* EXERCISE DIRECTIONS:
Use the motoring discussion to answer these questions, marking your answers 1., 2. and 3. to match, please.
1. Since the changes from 2008, from what day can tax be renewed?
2. How long do the discs bought online usually take to arrive?
3. Which registration did the three Bedford minibuses all carry?

* STUDY TEXT:
FWIW, I've found that non-specialist police officers actually know very little about motoring law.

As an aside, the changes from 2008 also allow you to renew your tax from the 5th of the preceding month, rather than having to wait until 14 days before expiry; this gives a better chance to sort out any postal delivery problems.

Chris

Reply to
Chris Whelan

same with me, I have bought the best part of a hundred discs online with no problems at all, they usually arrive in 3 or 4 days.

Reply to
Mrcheerful

Well they had more or less taken a front and welded that to the rear and I ended up querying this with someone in the MOT "office" who's opinion was that it wasn't really an "offence" as such!.

I suppose that all cars are lots of differing bits of metal welded together anyway;!...

Reply to
tony sayer
[...]

And some leave the factory having already been repaired...

Chris

Reply to
Chris Whelan

we had a cut and shut Austin 1100, it was two different colours front and back and came with different reg. numbers at each end. Mind you at one stage we had three different bedford mininbuses which were all ALU822B

Reply to
Mrcheerful

If it's well done it's not.

Exactly so. A proper two-into-one repair is as safe as when both left the factory; however, there are plenty of backstreet workshops who don't really care about that and bodge them together.

* DATA SHOWN:
Relaxed structures: Fm-3m HfB12(110) on Cmc21 Si2N2O(110)

2 cells of HfB12(110) on 3 of Si2N2O(110), with [1-10] along [1-10]; the film is strained by +0.2% and −1.2% in the plane and +0.4% along its normal. The learned potential PET-MAD placed the film on the substrate, for up to three pairs of terminations. DFT then relaxed up to 6 Å on each side of the interface, with the rest of the substrate held and the rest of the film rigid, and the same atoms of each slab alone.

The interface (96 B, 8 Hf, 48 N, 24 O and 48 Si atoms), relaxed in r2SCAN+rVV10:
224
Lattice="0 5.2174 0 -14.5465 0 0 0 0 40.96" pbc="T T F"
N -13.819 2.259 6.607
N -8.97 2.259 6.607
N -4.121 2.259 6.607
Si -12.316 2.621 7.023
Si -7.467 2.621 7.023
Si -2.618 2.621 7.023
O -11.732 4.103 7.133
O -6.883 4.103 7.133
O -2.034 4.103 7.133
N -11.366 1.462 7.765
N -6.517 1.462 7.765
N -1.668 1.462 7.765
Si -14.519 1.683 8.007
Si -9.67 1.683 8.007
Si -4.821 1.683 8.007
Si -12.12 0.007 8.286
Si -7.272 0.007 8.286
Si -2.423 0.007 8.286
N -13.802 0.19 8.574
N -8.953 0.19 8.574
N -4.104 0.19 8.574
O -14.326 2.77 9.241
O -9.477 2.77 9.241
O -4.628 2.77 9.241
Si -9.701 4.314 9.692
Si -4.852 4.314 9.692
Si -0.003 4.314 9.692
N -11.379 4.71 9.75
N -6.53 4.71 9.75
N -1.681 4.71 9.75
N -13.799 4.506 11.23
N -8.95 4.506 11.23
N -4.102 4.506 11.23
Si -12.126 4.879 11.294
Si -7.277 4.879 11.294
Si -2.429 4.879 11.294
O -11.867 1.174 11.825
O -7.019 1.174 11.825
O -2.17 1.174 11.825
N -11.373 3.775 12.385
N -6.524 3.775 12.385
N -1.675 3.775 12.385
Si -9.699 4.005 12.701
Si -4.85 4.005 12.701
Si -0.001 4.005 12.701
Si -12.123 2.328 12.939
Si -7.274 2.328 12.939
Si -2.425 2.328 12.939
N -13.797 2.558 13.255
N -8.948 2.558 13.255
N -4.1 2.558 13.255
O -14.292 5.16 13.815
O -9.443 5.16 13.815
O -4.594 5.16 13.815
Si -9.699 1.455 14.351
Si -4.85 1.455 14.351
Si -0.001 1.455 14.351
N -11.373 1.84 14.416
N -6.524 1.84 14.416
N -1.675 1.84 14.416
N -13.797 1.605 15.893
N -8.948 1.605 15.893
N -4.1 1.605 15.893
Si -12.123 1.991 15.958
Si -7.274 1.991 15.958
Si -2.425 1.991 15.958
O -11.867 3.503 16.493
O -7.019 3.503 16.493
O -2.17 3.503 16.493
N -11.373 0.887 17.053
N -6.524 0.887 17.053
N -1.675 0.887 17.053
Si -9.699 1.118 17.369
Si -4.85 1.118 17.369
Si -0.001 1.118 17.369
Si -12.123 4.658 17.607
Si -7.274 4.658 17.607
Si -2.425 4.658 17.607
N -13.797 4.888 17.923
N -8.948 4.888 17.923
N -4.1 4.888 17.923
O -14.292 2.272 18.484
O -9.443 2.272 18.484
O -4.594 2.272 18.484
Si -9.703 3.782 19.002
Si -4.849 3.788 19.021
Si -0.007 3.784 19.012
N -11.376 4.143 19.072
N -1.692 4.138 19.083
N -6.52 4.175 19.088
N -8.944 3.931 20.534
N -13.818 3.987 20.544
N -4.115 3.969 20.593
Si -12.13 4.309 20.615
Si -7.274 4.316 20.632
Si -2.418 4.33 20.634
O -11.837 0.609 21.096
O -2.15 0.654 21.07
O -6.947 0.575 21.234
N -11.396 3.176 21.713
N -6.534 3.201 21.731
N -1.7 3.249 21.785
Si -9.715 3.368 21.964
Si -4.862 3.366 22.014
Si -14.54 3.49 22.029
Si -12.159 1.706 22.263
Si -7.267 1.747 22.32
Si -2.411 1.728 22.268
N -13.846 1.979 22.41
N -8.955 1.929 22.5
N -4.117 1.907 22.492
O -9.36 4.492 23.083
O -14.194 4.628 23.153
O -4.564 4.438 23.332
Si -9.711 0.811 23.557
Si 0 0.956 23.618
Si -4.853 0.897 23.666
N -11.399 1.098 23.673
N -1.737 1.107 23.704
N -6.507 1.327 23.802
B -4.572 4.254 25.023
B -2.217 0.866 25.136
B -11.405 0.788 25.179
B -6.728 1.834 25.217
B -14.063 1.747 25.34
B -4.054 0.811 25.423
B -8.915 4.32 25.397
B -9.4 0.747 25.463
B -11.863 4.219 25.544
B -1.708 4.199 25.506
B -13.108 3.216 25.844
B -7.672 3.278 25.777
B -5.784 3.304 25.78
B -0.441 3.227 25.856
B -3.17 4.682 25.95
B -10.399 4.674 26.091
B -12.625 1.479 26.191
B -0.94 1.535 26.256
B -8.145 1.589 26.253
B -5.321 1.646 26.292
B -6.729 0.631 26.745
B -14.051 0.635 26.845
B -14.048 4.156 26.946
B -6.725 4.153 26.917
Hf -3.075 2.224 27.222
Hf -10.465 2.325 27.151
B -8.04 3.091 27.611
B -5.43 3.077 27.604
B -0.767 3.124 27.724
B -3.119 4.888 27.722
B -12.798 3.177 27.759
B -10.406 4.904 27.794
B -12.795 1.433 27.891
B -7.808 1.378 27.936
B -0.714 1.397 27.932
B -5.681 1.375 27.953
B -4.31 3.942 28.592
B -9.164 3.959 28.598
B -11.643 0.55 28.699
B -9.069 0.505 28.699
B -4.423 0.488 28.695
B -1.888 0.512 28.697
B -14.041 2.341 28.727
B -6.743 2.522 28.702
B -11.65 4.01 28.681
B -1.909 3.975 28.652
B -10.373 1.437 29.522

* YOUR RESPONSE:
1. From the 5th of the preceding month.
2. They usually arrive in 3 or 4 days.
3. ALU822B.